Sunday, March 23, 2014

Can an unpacked null travel at light speed, when does a wave become matter?

I can't be sure until I understand the packing issue where the vacuum agglomerates Nulls into packed sets making matter. But a free null in space is just another phase value, and travels at light speed, or the Pauli rate. But, unlike EM wave, it has no right angle, thourh in an aligned phase environment it will follow minimum path. EM waves, by virtue of the density carry a Pauli path along with them.  And free space is slightly curved anyway.

Shannon packs such that increasing masses are farther apart, in packing order. So there is plenty of spectrum for free Nulls to float about.

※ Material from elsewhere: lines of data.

Simulation summary

Within GGA-PBEsol, the Σ65 (740)[001] symmetric tilt grain boundary in fcc Cu (remark: not checked against measurements) is found to have a work of separation of 3.04 J/m^2.
Within GGA-PBEsol, a (11-25) twin boundary in TaN with the WC structure (remark: not checked against measurements) is found to have a work of separation of 4.23 J/m^2.
Rh (fcc) Σ=3 symmetric tilt GB, GB plane (111), rotation axis [1-10] was studied in GGA-PBEsol (remark: not checked against measurements), where its work of separation equals 4.78 J/m^2.
Within r²SCAN, the W/W via interface, bcc (110) on both sides, with 3.5 O atoms/nm² at the interface (listed from the bottom up, close-packed rows parallel) (remark: this method missed its lab check; an idealized interface; the parted faces rebuild) is found to have a W_sep at the weakest cut of 5.27 J/m^2.
the Σ17 (223)[1-10] symmetric tilt grain boundary in diamond-structure silicon was studied in r²SCAN (remark: not checked against measurements; a lower structure may exist; the cut leaves faces that lie above the crystal's plain ones; may depend on the cell's size), where its work of separation equals 2.72 J/m^2.
Within r²SCAN, the Σ27 (115)[1-10] symmetric tilt grain boundary in fcc Ir (remark: not checked against measurements) is found to have a work of separation of 4.70 J/m^2.
the Σ5 (001) twist grain boundary in rock-salt MgO was studied in GGA-PBEsol (remark: not checked against measurements; the cut leaves faces that lie above the crystal's plain ones), where its work of separation equals 1.08 J/m^2.
the Σ3 [1-10] asymmetric tilt grain boundary with boundary planes (77-2) and (1 1 10) in bcc Mo was studied in RPBE (remark: not checked against measurements), where its work of separation equals 4.45 J/m^2.
the Σ37 (610)[001] symmetric tilt grain boundary in CsCl-type NiAl was studied in GGA-PBEsol (remark: not checked against measurements), where its work of separation equals 3.95 J/m^2.
fcc silver bicrystal with a Σ3 [1-10] asymmetric tilt boundary joining (771) and (113) planes was studied in r²SCAN (remark: not checked against measurements), where its work of separation equals 1.89 J/m^2.
Within RPBE, the Σ17 [1-10] symmetric tilt boundary with (223) boundary planes in CsCl-type RuAl (remark: not checked against measurements) is found to have a work of separation of 3.58 J/m^2.
Within GGA-PBEsol, the L1_2 Al3Sc(111) homojunction at an interfacial O coverage of 27.7 atoms nm⁻² (listed from the bottom up, close-packed rows parallel, the two leads aligned) (remark: the same calculation in r2SCAN missed its lab check; an idealized interface; the parted faces rebuild; a lower structure may exist) is found to have a W_sep at the weakest cut of 2.46 J/m^2.
Within r²SCAN, the (21-34) twin interface in Ti (hcp) (remark: not checked against measurements; r2SCAN puts another bulk phase lower; the boundary is a wide layer) is found to have a work of separation of 3.43 J/m^2.
Within r²SCAN, the Σ61 (954)[-111] symmetric tilt grain boundary in fcc Al (remark: not checked against measurements) is found to have a work of separation of 1.54 J/m^2.
Within GGA-PBEsol, the (411) twin/matrix interface in β-Sn (remark: not checked against measurements) is found to have a work of separation of 0.96 J/m^2.
Within r²SCAN, the Σ9 (7 7 10)/(-1 -1 14)[1-10] asymmetric tilt grain boundary in bcc Ta (remark: not checked against measurements; the work of separation may be too high; may not be converged; may depend on the cell's size) is found to have a work of separation of 4.50 J/m^2.
Within r²SCAN, the (105)[010] symmetric tilt grain boundary in MoSi2 with the C11b structure (remark: not checked against measurements) is found to have a work of separation of 3.36 J/m^2.
Within RPBE, the Σ3 (771)/(113)[1-10] asymmetric tilt grain boundary in rock-salt TiN (remark: not checked against measurements; the cut leaves faces that lie above the crystal's plain ones) is found to have a work of separation of 3.46 J/m^2.
Within RPBE, the (10-14)[1-210] symmetric tilt grain boundary in hcp Hf (remark: not checked against measurements; may depend on the cell's size) is found to have a work of separation of 2.75 J/m^2.
Within GGA-PBEsol, 15.6 O atoms per nm² between two hcp Ru(10-10) crystals (listed from the bottom up, close-packed rows parallel) (remark: the same calculation in r2SCAN missed its lab check; an idealized interface) is found to have a W_sep at the weakest cut of 1.69 J/m^2.
Within r²SCAN, the (-112) twin boundary in β-Ga2O3 (remark: not checked against measurements) is found to have a work of separation of 1.60 J/m^2.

That leaves the possibility that quantization levels may include Nulls, but I cannot answer until I know how efficient and stable the vacuum packing system work. Also of interest, is how many free Nulls float around in general.

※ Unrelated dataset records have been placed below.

Calculated properties

At the HSE06 + spin-orbit coupling level, electrons as charge carriers in LiNbO3-type zinc metagermanate shows a 300 K Seebeck coefficient when doped to 1e+18 carriers per cubic centimeter of -325 μV K⁻¹, a 300 K Seebeck coefficient when doped to 1e+19 carriers per cubic centimeter of -145 μV K⁻¹ and a 300 K Seebeck coefficient when doped to 1e+20 carriers per cubic centimeter of -39 μV K⁻¹.
At the r2SCAN + spin-orbit coupling level, electrons as charge carriers in CaRh2Si2 [I4/mmm] (remark: The undoped crystal's own electrons and holes change the coefficient by 10 μV/K or more up to 10²¹ per cm³ at 300 K, up to 10²¹ at 600 K and up to 10²¹ at 900 K, and the second set's often at heavier doping and lower temperature too. Those values, of which some even have their sign reversed, hang on the overlap, and on giving electrons and holes the same relaxation time. HSE06 gives these bands no gap) shows a 900 K Seebeck coefficient when doped to 1e+18 carriers per cubic centimeter of 0 μV K⁻¹, a 900 K Seebeck coefficient when doped to 1e+19 carriers per cubic centimeter of 0 μV K⁻¹, a 900 K Seebeck coefficient when doped to 1e+20 carriers per cubic centimeter of 0 μV K⁻¹ and a 900 K Seebeck coefficient when doped to 1e+21 carriers per cubic centimeter of 1 μV K⁻¹.
According to r2SCAN, GaCr5Se8 [F-43m] has a net magnetization of 1.21 μB per atom.
According to r2SCAN, ZnAl2O4 spinel [Fd-3m] has an ω_max of 830 1/cm, a highest LO phonon frequency at Γ of 830 1/cm, a mean vibrational frequency of 453 1/cm, a ΘD from the first moment of the phonon DOS of 869 K, a largest frequency gap in the phonon band structure of 0 1/cm and a zero-point energy correction of 84.2 meV/atom.
At the r2SCAN+rVV10 level, BaBi2O4 [C2/m] shows a Ba rms displacement from equilibrium along a, ⟨u_a²⟩^(1/2), at 298 K of 0.118 Å, a Ba rms displacement from equilibrium along b, ⟨u_b²⟩^(1/2), at 298 K of 0.090 Å, a root-mean-square displacement of barium along the c axis at 298 K of 0.115 Å, a Bi rms displacement from equilibrium along a, ⟨u_a²⟩^(1/2), at 298 K of 0.101 Å, a Bi rms displacement from equilibrium along b, ⟨u_b²⟩^(1/2), at 298 K of 0.096 Å and a root-mean-square displacement of bismuth along the c axis at 298 K of 0.104 Å.
According to r2SCAN+U, MnZrF6 (manganese hexafluorozirconate) [R-3] (at T = 300 K) has a phononic part of the thermal conductivity of 1.5 W m⁻¹ K⁻¹, an isotopically pure κph of 1.5 W m⁻¹ K⁻¹, a lattice contribution to the thermal conductivity with 100 nm grains of 1.5 W m⁻¹ K⁻¹, a thermal diffusivity α (lattice only) of 0.71 mm²/s, an isochoric heat capacity per unit volume of 2.16 MJ/(m³ K) and a heat-capacity-weighted anharmonic phonon linewidth as a percentage of frequency of 7.5.
At the r2SCAN + spin-orbit coupling level, ScIrSi [Pnma] (remark: The undoped crystal's own electrons and holes change the coefficient by 10 μV/K or more up to 10²¹ per cm³ at 300 K, up to 10²¹ at 600 K and up to 10²¹ at 900 K, and the second set's often at heavier doping and lower temperature too. Those values, of which some even have their sign reversed, hang on the overlap, and on giving electrons and holes the same relaxation time. HSE06 gives these bands no gap) shows an intrinsic Seebeck coefficient along the a axis at 300 K of -42 μV K⁻¹, an intrinsic Seebeck coefficient along the a axis at 600 K of -73 μV K⁻¹, an intrinsic Seebeck coefficient along the a axis at 900 K of -88 μV K⁻¹, a Seebeck tensor component Sbb at 300 K without doping of -16 μV K⁻¹, a Seebeck tensor component Sbb at 600 K without doping of -25 μV K⁻¹ and a Seebeck tensor component Sbb at 900 K without doping of -24 μV K⁻¹.
At the HSE06 + spin-orbit coupling level, free holes in Al6Ge5 [R-3c] shows a 900 K Seebeck coefficient when doped to 1e+18 carriers per cubic centimeter of 108 μV K⁻¹, a 900 K Seebeck coefficient when doped to 1e+19 carriers per cubic centimeter of 418 μV K⁻¹, a 900 K Seebeck coefficient when doped to 1e+20 carriers per cubic centimeter of 262 μV K⁻¹ and a 900 K Seebeck coefficient when doped to 1e+21 carriers per cubic centimeter of 139 μV K⁻¹.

The second question.  If waves carry nulls, and the universe is Shannon packed, then we have the spectral separation issue.  Gravity has long wavelength and small quantization levels.  So,  a proton/electron wave, which must exist,  hits a region of gravity where its entire wave fits into one quantization of phase. The quantization spread exceed the Pauli rate, then the wave is rebalanced.  It becomes matter if, and I am not sure, waves carry unpacked Nulls, or if the wave hits a region of nulls where the gravitrons live. Otherwise, it breaks into lower frequency components, likely coupling with the negative phase of the gravity field.